Reponses were requested by 4 April 2016 and, since the closing date, the publication of the so-called ‘Panama Papers’ has strengthened both public opinion and government’s intention to push ahead with an ambitious transparency agenda.
The transparency agenda
As widely expected, at the international anti-corruption summit held in London on 12 May 2016, David Cameron announced that ‘…for the first time, foreign companies that already hold or want to buy property in the UK will be forced to reveal who really owns them … Any foreign company that wants to buy UK property … will have to join a new public register of beneficial ownership information before they can do so. This will be the first register of its kind anywhere in the world. … Crucially, it will include companies who already own property in the UK, not just those wishing to buy. Foreign companies own around 100,000 properties in England and Wales. Over 44,000 of these are in London.’

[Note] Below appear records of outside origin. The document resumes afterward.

DFT results

CrAu4Zn3 (No. 166); DFT-r2SCAN; N(EF) 0.28 per eV per atom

r²SCAN gives monoclinic gadolinium orthosilicate a site magnetic moment (max.) of 6.87 μB, a saturation magnetization of 0.00 T and an E(lowest non-FM order) − E(FM) of -2 meV per magnetic atom.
r2SCAN meta-GGA gives Zn at the (10-11)[1-210] symmetric tilt grain boundary in hcp Ru (one solute atom per 0.66 nm²) (remark: this method missed its lab check) a segregation energy at the most stable site, relative to a substitutional site in bulk Ru (negative = favorable segregation) of -0.54 eV.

DFT results

Q: What does HSE give for ReWSSe3 [Pmn21] (remark: doubtful: it includes the strain energy of another functional's geometry)?
A: The formation energy per atom is -0.45 eV/atom.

Simulation summary

germanium disulfide in I-42d, #122, Rh substituting for Ge, 1 in 10 | LDA | net spin moment of the cell 0.999 μB | largest spin moment on one atom 0.384 μB
polonium tetraiodide in P-1, #2, Se substituting for I (2-fold site), 1 in 24 | HLE16 | net spin moment of the cell 0.997 μB | largest spin moment on one atom 0.438 μB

No more detail than this has been announced as yet and so many questions remain, not least on the timing of these changes. It seems that the new foreign company registers will cover all UK real estate and not just UK residential real estate, but this will need to be clarified. No specific proposals have been made for the reporting of beneficial ownership interests where trusts are involved, but if the new registers closely mirror the UK PSC Registers then we can expect that trustees will be named on the register.
In the discussion paper, the government stated that it is considering exempting foreign companies incorporated in jurisdictions that already have an accessible central register of beneficial ownership information (holding adequate, accurate and current information) from providing similar information to a UK foreign company beneficial ownership register. Following David Cameron’s announcement at the anti-corruption summit on 12 May, it remains to be seen whether this will be the case.
What does this mean for clients?
Many fully compliant individuals have chosen to buy UK real estate, including their family home, through foreign companies because of very real privacy concerns. For example, those in countries with a heightened risk of kidnap have an entirely legitimate motive for avoiding public records of their wealth. Jersey Finance has already publically questioned whether this proposal is a proportionate response to the threat posed by the proceeds of corruption.
Following the introduction of the annual tax on enveloped dwellings (ATED) in 2013 and the subsequent removal of capital gains tax and inheritance tax advantages for foreign corporate owners of UK property, some property owners took a view to retain such structures largely because of the privacy they afforded the beneficial owners.
Given that this privacy looks almost certain to be removed, there are now very few circumstances in future where a non-UK company will be an attractive vehicle for holding UK residential property.
Those with existing structures containing foreign companies owning UK real estate should look again at whether to ‘de-envelope’ their UK real estate structures. There may be significant costs of de-enveloping residential property, particularly if the property is mortgaged or has increased in value since 2013.
This will be a complex decision and those affected will require detailed advice for each individual property. For many, the advice will need to be given in the wider context of advising on the changes to the taxation of non-domiciled individuals due to come into force in April 2017.